We are also tired of Hannity’s pet phrases, but citing them as proof of ‘racism’ is pretty sleazy. Green’s insistence that such insults never happen at MSNBC evinces a highly selective memory, considering how one of their hosts referred to a President who got 51% of the popular vote as ‘idiot-in-chief’, ‘Fascist’, bellowed at him to ‘shut the hell up’, and compared his administration to ‘The Third Reich’. But we disgress. Here’s the rest of Green’s statement:

...and the way the network was a cheerleader for insane birthers?

Say what? Did we read that wrong? Let’s look at it again:

And can we suspect that race may have something to do with...the way the network was a cheerleader for insane birthers?

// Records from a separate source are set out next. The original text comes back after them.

Computed values

Task: estimate the r2SCAN+rVV10 result for Ti(0001) [P6_3/mmc] grown on CaGa4O7(110) [C2/c], lattice match 2.
Answer: minimum interfacial distance 1.99 angstrom and interface dipole potential 1.36 eV

Q: What does r2SCAN+rVV10 give for CuAu3(110) [Pm-3m] grown on Ba3P4(010) [Fdd2]?
A: The minimum interfacial distance is 2.19 angstrom and the interface dipole potential is 1.96 eV.

Task: estimate the r2SCAN+rVV10 result for Fm-3m Cu(100) on Fm-3m TbN(100).
Answer: minimum interfacial distance 2.05 angstrom and interface dipole potential 1.78 eV

Task: estimate the r2SCAN+rVV10 result for Pnnm PtGe2(010) on R-3m Ge4As2Te7(0001).
Answer: minimum interfacial distance 2.78 angstrom and interface dipole potential 0.290 eV

Q: What does r2SCAN+rVV10 give for Au(100) [Fm-3m] grown on PbZrO3(001) [Pbam]?
A: The minimum interfacial distance is 2.28 angstrom and the interface dipole potential is 1.30 eV.

Q: What does r2SCAN+rVV10 give for AuSn4(010) [Ccce] grown on BaTiO3(100) [P4mm]?
A: The minimum interfacial distance is 2.10 angstrom and the interface dipole potential is -0.132 eV.

Q: What does r2SCAN+rVV10 give for TiN(100) [Fm-3m] grown on Gd2O3(110) [Ia-3]?
A: The minimum interfacial distance is 2.10 angstrom and the interface dipole potential is 1.22 eV.

Q: What does r2SCAN+rVV10 give for Ta2B(101) [I4/mcm] grown on MgF2(100) [P4_2/mnm]?
A: The minimum interfacial distance is 2.01 angstrom and the interface dipole potential is -0.325 eV.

Simulation summary

diamond cubic silicon [Fd-3m], W interstitial, in the lowest form on its migration path by GGA-PBEsol (remark: the same calculation in r2SCAN missed its lab check) -> V_rel (q = +1, EF = VBM) 3.0 Å³, relaxation volume for q = +1, EF at the CBM 0.0 Å³
monoclinic zirconia, Ag on the Zr site, in its lowest form at each charge by r²SCAN (remark: not checked against measurements) -> V_rel (q = -3, EF = VBM) 12.2 Å³, relaxation volume for q = -3, EF at the CBM 11.9 Å³, slope of defect formation energy vs. (001) biaxial tensile strain, charge state -3, Fermi level at VBM -291 meV/%, slope of defect formation energy vs. tensile strain, uniaxial stress along [100], charge -3, Fermi level at the valence band edge -158 meV/%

Calculated properties

At the r2SCAN+U level, MnTiO4 (P21/m) shows a shear elastic modulus of 68 GPa and an E-modulus of 175 GPa. According to r2SCAN+rVV10, CsBO2 (R-3c) has a shear elastic modulus of 9 GPa and an E-modulus of 23 GPa. According to DFT (r2SCAN), Ni2Si3P3 (No. 148) has a shear elastic modulus of 72 GPa and an E-modulus of 182 GPa. At the r2SCAN+U level, Mn6CuO13 (No. 2) shows a shear elastic modulus of 47 GPa and an E-modulus of 118 GPa. At the DFT-PBEsol level, CoLaGe (No. 129) shows a shear elastic modulus of 33 GPa and an E-modulus of 86 GPa. At the r2SCAN+rVV10 level, MgCaTeSe (No. 186) shows a shear elastic modulus of 32 GPa and an E-modulus of 79 GPa. According to DFT (r2SCAN), orthorhombic W3Sc2O12 has a shear elastic modulus of 25 GPa and an E-modulus of 61 GPa. According to DFT (r2SCAN), Pd3B (No. 62) has a shear elastic modulus of 56 GPa and an E-modulus of 153 GPa. According to r2SCAN+U+rVV10, cubic MoNa2O4 has a shear elastic modulus of 35 GPa and an E-modulus of 90 GPa. At the r2SCAN+U level, CrMnO4 (No. 63) shows a shear elastic modulus of 40 GPa and an E-modulus of 98 GPa. According to r2SCAN+rVV10, Bi6Zn2Te4Se2S5 (P3m1) has a shear elastic modulus of 19 GPa and an E-modulus of 48 GPa. At the r2SCAN+rVV10 level, Cd3Hg2CaF12 (No. 25) shows a shear elastic modulus of 32 GPa and an E-modulus of 87 GPa. At the r2SCAN+rVV10 level, NbPo2 (No. 12) shows a shear elastic modulus of 21 GPa and an E-modulus of 54 GPa. At the DFT (r2SCAN) level, Zn3SeS2 (Imm2) shows a shear elastic modulus of 34 GPa and an E-modulus of 88 GPa. According to DFT-PBEsol, YLuSeS (No. 160) has a shear elastic modulus of 57 GPa and an E-modulus of 142 GPa. At the r2SCAN+rVV10 level, La9C48O8 (No. 164) shows a shear elastic modulus of 88 GPa and an E-modulus of 221 GPa. According to DFT (r2SCAN), Ba3Sn2RuO9 (P4/mmm) has a shear elastic modulus of 100 GPa and an E-modulus of 249 GPa. At the r2SCAN+rVV10 level, KBC7 (P-6m2) shows a shear elastic modulus of 69 GPa and an E-modulus of 171 GPa. According to DFT (r2SCAN), AlIr3Fe4 (No. 71) has a shear elastic modulus of 109 GPa and an E-modulus of 281 GPa. According to DFT (r2SCAN), Sn5O6 (No. 2) has a shear elastic modulus of 22 GPa and an E-modulus of 53 GPa. According to DFT (r2SCAN), Ni2AsP (P21/c) has a shear elastic modulus of 66 GPa and an E-modulus of 171 GPa. According to DFT (r2SCAN), Sr3Ge2Sb4 (No. 14) has a shear elastic modulus of 24 GPa and an E-modulus of 58 GPa. At the DFT (r2SCAN) level, TcPbO3 (No. 15) shows a shear elastic modulus of 55 GPa and an E-modulus of 145 GPa. At the DFT (r2SCAN) level, Sc2SiSb (No. 63) shows a shear elastic modulus of 49 GPa and an E-modulus of 122 GPa.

Nope, there it is, in black and white. Mark Green asserts that the Fox News Channel was a cheerleader for the birther movement! Naturally no links, no sources, no names, no quotes, no proof...Mark Green don’t need no stinkin’ proof. He’s Mark Green! But what in the wide world of sports is he talking about? O’Reilly? Beck? The birthers themselves say Fox News is against them.

In truth, anyone who ‘watched a lot of Fox News’ would know they rarely even reference the issue, let alone ‘cheerlead’ for birthers. Let’s remember one of those evil Fox News tactics that Mr Green spoke of:

Conclusory lies delivered with certainty.

You know, like saying the entire Fox News Channel ‘chearleads for birthers’. By the standard of his own words, Mark Green is a liar.